2025 Jeep Wagoneer S Launch Edition

Photo by: Patrick George

Oh, and that’s if you can get the TomTom (remember them?) navigation system to even load—my car hung so much that I had to restart it sometimes to even use the maps. Here’s a tip: just use Apple CarPlay or Android Auto. Asking the voice-controlled navigation system to get you anywhere always feels like it has three to five extra steps than it should.

All of this is particularly frustrating because I’m not even talking about EV issues here. I’m talking about navigation systems, digital dashboards—things that have been normal on cars for years. Stellantis couldn’t even get the basics right here, agnostic of powertrain. 

2025 Jeep Wagoneer S Launch Edition

2025 Jeep Wagoneer S Launch Edition

Photo by: Patrick George

At least the interior is, on the whole, pretty comfortable. I miss the Barcalounger-grade seats from Jeep and Dodge cars in the 2010s (more of that famous cost-cutting, I assume.) But it’s roomy overall. With 41 cubic feet of total cargo space, it’s on par with options like the Honda Pilot and Kia Telluride. You get a small container in the frunk, but it’s nothing terribly notable. For family- and gear-hauling duties, it’ll do just fine, as it’s just a tad smaller than the popular Grand Cherokee.

2025 Jeep Wagoneer S Launch Edition

2025 Jeep Wagoneer S Launch Edition

Photo by: Patrick George

It’s fast. I’ll give it that. In fact, the Wagoneer S is fast as all get out. Stomp the accelerator and you’ll be edging 100 mph much more quickly than you’d expect. It could probably run with that Charger Daytona, easily. But it has to be pushed to be fast—it never really encourages speed or bad behavior. It’s just kinda there when you want it, if you choose to. 

Ultimately, it doesn’t really drive like anything. It’s another big, fast, electric SUV. What makes it notable? What makes it feel like a Jeep? It has drive modes like Auto, Snow, Sport, Sand, and Eco, but with only 6.4 inches of ground clearance, don’t expect to conquer much in the way of wilderness here. 

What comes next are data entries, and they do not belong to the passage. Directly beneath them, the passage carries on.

Approximate values from a learned model for known or invented materials.

ML-r²SCAN+rVV10 shifted to the HSE06 gap predicts that triclinic C3H4As4 [P-1, no. 2] has a refractive index at 589 nm of 2.75.

ML-r²SCAN shifted to the HSE06 gap predicts that triclinic CaSeOC2 [P1, no. 1] has a refractive index at 589 nm of 2.23.

ML-r²SCAN+rVV10 shifted to the HSE06 gap gives triclinic Y4CoAl3W4O24 [P1, no. 1] a refractive index at 589 nm of 2.18.

ML-r²SCAN+rVV10 shifted to the HSE06 gap predicts that tetragonal ordered In0.5Ga0.5CdSe2 [I-42m, no. 121] has a refractive index at 589 nm of 3.13.

ML-r²SCAN+U shifted to the HSE06 gap gives monoclinic FeRhF6 [C2, no. 5] a refractive index at 589 nm of 1.88.

ML-r²SCAN shifted to the HSE06 gap gives layered perovskite K2SrTa2O7 a refractive index at 589 nm of 1.97.

ML-r²SCAN+U shifted to the HSE06 gap gives monoclinic SrCoAs2O7 [P21/c, no. 14] a refractive index at 589 nm of 1.78.

ML-r²SCAN+rVV10 shifted to the HSE06 gap predicts that Ge4H12Cl5N [C2/c] has a refractive index at 589 nm of 1.85.

ML-r²SCAN+rVV10 shifted to the HSE06 gap predicts that tetragonal C14H4N2O8Ba2 [P42/mnm, no. 136] has a refractive index at 589 nm of 1.88.

ML-r²SCAN shifted to the HSE06 gap+SOC gives tetragonal Cs4Os2OCl10 [I4/mmm, no. 139] a refractive index at 589 nm of 2.28.

ML-r²SCAN+rVV10 shifted to the HSE06 gap predicts that tetragonal C28H32ClAuN8S4 [I-4, no. 82] has a refractive index at 589 nm of 1.93.

ML-r²SCAN+rVV10 shifted to the HSE06 gap gives rhombohedral KGaGeAs2 [R3m, no. 160] a refractive index at 589 nm of 3.79.

ML-r²SCAN+U shifted to the HSE06 gap gives LiV3O7 [Pnma] a refractive index at 589 nm of 2.29.

ML-r²SCAN shifted to the HSE06 gap predicts that orthorhombic Y2NCl3 [Pbcn, no. 60] has a refractive index at 589 nm of 2.03.

ML-r²SCAN+rVV10 shifted to the HSE06 gap gives K2UTe4PbXe [R3m] a refractive index at 589 nm of 3.27.

ML-r²SCAN shifted to the HSE06 gap gives orthorhombic MgTiO3 (magnesium titanate) [Cmc21, no. 36] a refractive index at 589 nm of 2.13.

ML-r²SCAN+rVV10 shifted to the HSE06 gap gives monoclinic Ba2Cu2ThTe5 [C2/m, no. 12] a refractive index at 589 nm of 3.42.

ML-r²SCAN+rVV10 shifted to the HSE06 gap predicts that orthorhombic Li2TlBr3 [Immm, no. 71] has a refractive index at 589 nm of 2.03.

ML-r²SCAN shifted to the HSE06 gap predicts that monoclinic Na3MoO3(PO4) [P21/c, no. 14] has a refractive index at 589 nm of 1.76.

ML-r²SCAN+rVV10 shifted to the HSE06 gap gives rhombohedral FrTlBr2 [R-3m, no. 166] a refractive index at 589 nm of 1.92.

ML-r²SCAN shifted to the HSE06 gap gives La4Y2Ti6O21 [P21/c] a refractive index at 589 nm of 2.26.

ML-r²SCAN+U+rVV10 shifted to the HSE06 gap gives Mn2SnCl6 [P-31m] a refractive index at 589 nm of 2.03.

ML-r²SCAN shifted to the HSE06 gap predicts that monoclinic Nb2RhIrGe2 [Pm, no. 6] has a refractive index at 589 nm of 5.32.

ML-r²SCAN+U shifted to the HSE06 gap gives orthorhombic Ba4K4Mn2Nb4O23 [Pbam, no. 55] a refractive index at 589 nm of 2.29.

ML-r²SCAN shifted to the HSE06 gap predicts that Zn3P4O13 [C2/c] has a refractive index at 589 nm of 1.64.

ML-r²SCAN+U shifted to the HSE06 gap predicts that AgCrV2O7 [P2/c] has a refractive index at 589 nm of 2.50.

ML-r²SCAN shifted to the HSE06 gap predicts that LuGaCO [P63mc] has a refractive index at 589 nm of 2.82.

ML-r²SCAN shifted to the HSE06 gap+SOC predicts that TlBe2LaSe4 [P2/m] has a refractive index at 589 nm of 2.90.

ML-r²SCAN+U shifted to the HSE06 gap predicts that tetragonal Sr2HfMoO6 [I4/mmm, no. 139] has a refractive index at 589 nm of 2.27.

ML-r²SCAN shifted to the HSE06 gap gives Ra2SrSc2O6 [P4/nmm] a refractive index at 589 nm of 2.01.

ML-r²SCAN+rVV10 shifted to the HSE06 gap gives monoclinic K3GaI6 [P21/c, no. 14] a refractive index at 589 nm of 1.98.

ML-r²SCAN shifted to the HSE06 gap predicts that monoclinic Ta2RhIrAs2 [Pm, no. 6] has a refractive index at 589 nm of 4.64.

2025 Jeep Wagoneer S Launch Edition

2025 Jeep Wagoneer S Launch Edition

Photo by: Patrick George

The maximum DC fast-charging speed is rated at 203 kilowatts, and Jeep says it’ll go from 5% to 80% in about 28 minutes. I threw the Wagoneer S onto a 350 kW charger, but only saw speeds of 150 kW at most. Ultimately, it went from 35% to 80% in about 19 minutes. Nothing mind-blowing, but it at least it worked on the first try. 

2025 Jeep Wagoneer S: Verdict

The 2025 Wagoneer S starts at $65,200. In the Launch Edition 4xe trim like my tester, the final bill was $73,790.

2025 Jeep Wagoneer S Launch Edition

2025 Jeep Wagoneer S Launch Edition

Photo by: Patrick George

For this privilege, you get a fast SUV with a familiar badge that doesn’t really drive like anything from that brand. You also do not get any hands-free highway driving assistance, like Ford BlueCruise, General Motors’ Super Cruise or Tesla Autopilot. You don’t get bidirectional charging. You don’t get any slick, modern-feeling technology. You don’t get class-leading DC fast-charging. You don’t get a Tesla-style NACS plug, and Supercharger access with an adapter is still months away. And Jeep wants $74,000 for this? 

The Wagoneer S doesn’t feel like it was crafted by anyone who wanted to make an EV, or was interested in them, or had even really driven them all that much before this—shove a big battery into a gas platform, add a couple menus in UConnect (which used to be a great software system) and call it a day. That’s not going to cut it anymore. 

I’m at a loss as to why I’d tell you to consider the Jeep Wagoneer S. And that speaks to a bigger problem at Jeep and Stellantis right now, especially with regard to quality control. Maybe the company’s second round of EVs, starting with the Jeep Recon, will fix some of these issues. It may not even be interested in doing so. Stellantis seems happy to lean into gas-powered cars, given the current trends in America—for now, anyway. 

Gallery: 2025 Jeep Wagoneer S Launch Edition

Maybe that’s fine. Maybe it just should stick to gas and let some other company deliver the future.

But even that doesn’t solve the problem here: the Wagoneer S is another overpriced, uncompetitive Jeep product that won’t help the company find its way out of the wilderness.